On his way to California, when near the Pacific coast, the ship Lewis struck on a reef, and all came near losing their lives. Sherman, with his usual mastery over circumstances, sat on the hurricane deck with the captain, and while others prayed, or called for help, waited calmly, and was among the last to leave the ship. When all were safely on the beach, he scrambled up the bluff, and finally saw a schooner loaded with lumber, on which he asked a passage to the city of San Francisco, that he might send help to the wrecked.
This schooner capsized, and Sherman found himself in the water, mixed up with planks and ropes, steadily drifting out to sea. He was finally picked up by a boat, and as soon as possible he sent two steamers to the relief of the passengers of the Lewis, which went to pieces the night after they got off.

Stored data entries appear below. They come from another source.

Calculated properties

compound & symmetry & system & functional & remark & result & measured \\
\hline
tetragonal Al1 As5 Ga4 & I$\bar{4}$ & neutral As-site vacancy (next to 1 Al and 3 Ga), relative to the pure elements, supercell of 30 atoms & DFT-PBE & - & formation energy 3.33 eV & - \\
monoclinic Ge1 O8 Si3 & C2 & substitutional B on the Si site (site 1 of 2), 1 out of 12 & DFT-r2SCAN & - & net spin moment of the cell 1 μB; largest spin moment on one atom 0.268 μB & - \\
pyrite-type silicon diphosphide & - & (0 0 1) facet, slab thickness = 11.4 Å & PET-OMat-S (machine-learned potential) & - & surface energy 0.49 J/m² & - \\
L12 CuPt$_{3}$ & Pm$\bar{3}$m & neutral antisite Cu on the Pt sublattice, 32-atom simulation cell, Pt-rich chemical potentials & DFT-PBE & - & formation energy 0.61 eV & - \\
α-titanium & - & - & EAM (force field) & - & volume 17.7 Å³ per atom & volume = 17.66 Å³/atom (diffraction) \\
α-tin monoxide & - & ultrathin sheet, 3-layer slab & DFT (LDA) & - & computed band gap 0.50 eV & SnO (P4/nmm): optical gap = 4.2 eV (nanostructure, 1 layer, electron energy-loss onset) \\
Al4PAsSb2 & Cm & (010) surface, 4.1 Å film & DFT-r2SCAN & - & surface energy 0.55 J/m² & - \\
In3P2Sb & I-4m2 & (100) surface, 4.3 Å film & HSE06+D3(BJ) & - & computed band gap 1.79 eV & - \\
orthorhombic Ge1 Si1 Ta1 Ti1 & Pmn2$_{1}$ & - & revPBE & - & computed band gap 0.00 eV & - \\
B2 ScAg & Pm$\bar{3}$m & (1 1 0) facet, slab thickness = 7.2 Å & PW91 & - & work function 3.54 eV & - \\
A15 Ti$_{3}$Ir & Pm$\bar{3}$n & substitutional Co on the Ir site, 1 out of 8 & LAK & doubtful: it includes the strain energy of another functional's geometry & substitution energy 2.84 eV & - \\
orthorhombic Ge2 Si2 Ta1 Ti1 & F222 & (1 1 0) facet, slab thickness = 4.2 Å & DFT-r2SCAN & - & surface energy 1.29 J/m² & - \\
CrF3 & R-3c & (10-10) surface, 5.7 Å film & PET-OMat-S (machine-learned potential) & - & surface energy 1.11 J/m² & - \\
trigonal Mo1 S1 Se3 W1 & P3m1 & at a (0001) biaxial strain of -2% & GFN1-xTB (tight binding) & - & computed widest gap near the Fermi level 1.213 eV; computed gap between filled and empty levels 1.213 eV & - \\
iron diantimonide (FeSb$_{2}$) & - & thin film exposing the (010) face, thickness ≈ 10 Å, P substituted for the outermost Sb & revPBE & - & work function 4.45 eV & - \\
NbMo3S7Se & P3m1 & - & PBE+D3(BJ) & - & lattice constant a 3.202 Å; lattice constant c 24.09 Å & - \\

Simulation summary

DFT (r2SCAN) run on NiCuF6 (space group R-3), (11-20) surface, 4.9 Å film finished: mean nearest-neighbor separation = 1.753 angstrom, geometric slab thickness excluding atomic radii = 5.522 angstrom, minimum distance between any two atoms = 1.708 angstrom
r2SCAN+SOC run on Ge2WZr2 (space group P4/mbm, No. 127), substitutional Ta impurity at the Zr site, on 1 of 12 sublattice sites (remark: doubtful: it includes the strain energy of another functional's geometry) finished: substitution energy E_sub = 1.30 eV
DFT-PBEsol run on CdN2Si (space group Pna2_1, No. 33), (010) surface plane, d_slab = 6.7 Å finished: ionization energy = 5.73 eV
hybrid DFT (HSE06) run on KCuH2 (space group C2/m), (110) surface, 12.5 Å film finished: calculated min. direct gap = 2.868 eV
MS-B86bl run on PdPtSeTe3 (space group P3m1, No. 156), two-dimensional (2D) nanosheet, 1L (remark: doubtful) finished: DOS within ~0.2 eV of EF = 0.617 states/eV per atom
DFT-PBEsol run on aluminum vanadate (space group Pnc2, No. 30), neutral Al on the vanadium site, 24-atom simulation cell finished: net magnetic moment of the simulation cell (spin only) = 2 Bohr magnetons, largest single-site spin moment (m_max) = 0.334 Bohr magnetons
vdW-DF run on MoO3-II (space group P21/m), Sn substituting for Mo, 1 in 8 finished: net magnetic moment of the simulation cell (spin only) = 2 Bohr magnetons, largest single-site spin moment (m_max) = 0.910 Bohr magnetons
hybrid DFT (HSE06) run on C5GeSi6 (space group Pm, No. 6), substitutional B impurity at the C site (site 3 of 5), on 1 of 10 sublattice sites finished: DOS within ~0.4 eV of EF = 0.024 states/eV per atom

In the unsettled state of the country, the bank did not prove a success, and was closed May 1, 1857. Mrs. Sherman and her three children, Minnie, Lizzie, and Willie, returned to Lancaster, Ohio.
For a time Sherman became agent in New York for the St. Louis house; but the latter failing in the financial disturbances of the country, his business ventures seemed at an end, and Sherman returned to Lancaster, July 28, 1858.
"I was then perfectly unhampered," he says, "but the serious and greater question remained, what was I to do to support my family, consisting of a wife and four children, all accustomed to more than the average comforts of life?"
Like General Grant, he had resigned from the regular army that he might earn enough to support his family. Banking had been no more successful than Grant's leather business.
Two sons of Mr. Ewing had gone to Leavenworth, Kansas, where they had bought some land, and opened a law office. They offered Sherman a partnership, as he had read law considerably. He accepted the position, but soon found that he did not earn money enough, so began to manage a farm, forty miles west of Leavenworth, for his father-in-law.
This not proving more remunerative than Grant's farming, he offered himself to the army again in 1859, feeling, that a sure, though small, amount was better for his family than the uncertainties of business. He was soon appointed the superintendent of a military college about to be organized at Alexandria, Louisiana.
This position did not prove an easy one. The building was a large and handsome one in the midst of four hundred acres of pine-land, but there was not a table, chair, or black-board ready for beginning. Sherman immediately engaged some carpenters, and went to work with his usual energy.